A close friend of Susan Burdett has told a court of a "secret she asked me to keep".
The retired social worker testified today as a jury in the High Court at Auckland hears the final pieces of evidence at Malcolm Rewa's third murder trial.
The 65-year-old serial rapist was convicted of Burdett's rape in 1998 - but two juries that year were unable to decide whether he was also responsible for her death.
Rewa yesterday claimed he was in a secret sexual relationship with Burdett, who was bludgeoned to death in her Papatoetoe, South Auckland, home in 1992.
Today, Winsome Ansty - Burdett's "best friend" - described a mystery man the 39-year-old accounts clerk was seeing.
Crown prosecutor Gareth Kayes, when cross-examining Ansty, suggested her memories were unreliable and questioned why she had not come forward to police at various stages during the case in the 1990s.
"They're pretty clear to me," Ansty said.
Kayes also suggested Ansty may have been influenced by a story by senior Herald reporter Phil Taylor in May 2012.
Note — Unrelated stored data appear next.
A fitted model's guesses for possibly hypothetical materials (not first-principles results):

Within ML-HSE06, interstitial O in FO3VZn (space group #12) (remark: further charges may be stable) is found to have a (-1/0) acceptor level above the valence band of 2.68 eV.
Within ML-r²SCAN with HSE06's shift, amorphous P36Si35Zr25Ba4 oxide (remark: a learned potential made the glass; this method failed a lab check) is found to have an estimated Tauc gap of 5.94 eV.
O6Rh3Tl (space group #12) was studied in ML-r²SCAN+rVV10, where its electron effective mass equals 1.06 m_e.
Within ML-r2SCAN, (Ca,Tm)Ox-inserted amorphous SiO2/HfO2 at a cation dose of 10.9×10¹⁴ cm⁻² (50% Ca, 50% Tm) (remark: a learned potential made the glass; this method failed a lab check; the HfO2 is largely crystalline) is found to have a ΔVT of -0.597 V.
the Al0.8125Ga0.1875As0.25P0.75–AlP heterointerface, coherently strained to (001)-oriented GaP was studied in ML-HSE06 with spin–orbit coupling (remark: this method failed a lab check), where its ΔEv (Al0.8125Ga0.1875As0.25P0.75 relative to AlP) equals 0.35 eV.
AlFe2Os (space group #129) was studied in ML-r2SCAN, where its G equals 98 GPa.
a-Y20.8Si15.6Ti3.6O40.8N19.2 was studied in ML-r2SCAN (remark: a learned potential made the glass), where its E_form equals -2.76 eV/atom.
Within ML-r²SCAN with HSE06 band edges, a Si dopant on a B site in B2BiFO4 (space group #145) (growth conditions giving the lowest defect formation energy) (remark: further charges may be stable) is found to have a formation energy (EF = Eg/2) of 0.69 eV.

"I rang [Taylor] to find out who the detective was in charge of the case," Ansty explained.
"I would say [the article] probably triggered my memories ... I definitely buried a lot of memories."
Teina Pora was twice wrongly convicted for murdering Burdett on the back of a false confession.
He spent 22 years in prison before the Privy Council quashed his conviction in 2015 and has since received an apology from the Government and $3.5 million in compensation.
A stay of proceedings for a murder prosecution against Rewa was applied by the Solicitor-General in 1998, but two years ago the Deputy Solicitor-General reversed the stay thus allowing the current trial.
A stay had never before been lifted in New Zealand's legal history.